### WHAT YOU ARE ASKED TO DO
Find the string "substituting" in the material. Copy every line that has it.

### MATERIAL PROVIDED
════════════════════

Crystal & Symmetry & System & Method & Result & expt. \\
\hline
rhombohedral germanium telluride & - & substitutional Cr impurity at the Ge site (Cr_{Ge}), 3.7% Cr & r²SCAN & a-axis lattice constant 4.179 Å; c 11.11 Å; mean dopant–neighbour distance over the 6 closest atoms 2.946 Å; per-atom volume change ΔV/V0 0.073 % & - \\
Rb6AlSb3 & P21/m, monoclinic & - & r²SCAN & a-axis lattice constant 10.71 Å; b-axis lattice constant 6.268 Å; c 12.43 Å & - \\
L10 VIr & - & - & r²SCAN & a-axis lattice constant 2.737 Å; c 3.642 Å & a = 2.77, c = 3.651 Å (diffraction) \\
Ag2GaGeTe4 & I-4 & Al substituting for Ga, 1 in 4 & r²SCAN & a-axis lattice constant 6.407 Å; c 12.41 Å; mean dopant–neighbour distance over the 4 closest atoms 2.637 Å; per-atom volume change ΔV/V0 -0.072 % & - \\
Hf3AlN & Cmcm, orthorhombic & substitutional Co impurity at the Al site (Co_{Al}), 1 in 6 & r²SCAN & a-axis lattice constant 3.304 Å; b-axis lattice constant 11.31 Å; c 8.796 Å; mean dopant–neighbour distance over the 8 closest atoms 2.758 Å; per-atom volume change ΔV/V0 -1.134 % & - \\
Sr2VNbO6 & C2/m & Ba substituting for Sr, 1 in 6 & GGA-PBEsol & a-axis lattice constant 9.630 Å; b-axis lattice constant 5.558 Å; c 5.560 Å; mean dopant–neighbour distance over the 12 closest atoms 2.807 Å; per-atom volume change ΔV/V0 0.954 % & - \\
SrMgRh4 & F-43m, cubic & substitutional Cu impurity at the Rh site (Cu_{Rh}), 3.12% Cu & r²SCAN & a-axis lattice constant 7.479 Å; mean dopant–neighbour distance over the 6 closest atoms 2.649 Å; per-atom volume change ΔV/V0 -0.218 % & - \\
CZTS (Cu2ZnSnS4) & I-42m, tetragonal & substitutional Ta impurity at the Cu site (Ta_{Cu}), 1 in 8 & r²SCAN & a-axis lattice constant 5.475 Å; c 11.02 Å; mean dopant–neighbour distance over the 4 closest atoms 2.326 Å; per-atom volume change ΔV/V0 4.192 % & - \\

════════════════════

### YOUR SOLUTION
Ag2GaGeTe4 & I-4 & Al substituting for Ga, 1 in 4 & r²SCAN & a-axis lattice constant 6.407 Å; c 12.41 Å; mean dopant–neighbour distance over the 4 closest atoms 2.637 Å; per-atom volume change ΔV/V0 -0.072 % & - \\
Sr2VNbO6 & C2/m & Ba substituting for Sr, 1 in 6 & GGA-PBEsol & a-axis lattice constant 9.630 Å; b-axis lattice constant 5.558 Å; c 5.560 Å; mean dopant–neighbour distance over the 12 closest atoms 2.807 Å; per-atom volume change ΔV/V0 0.954 % & - \\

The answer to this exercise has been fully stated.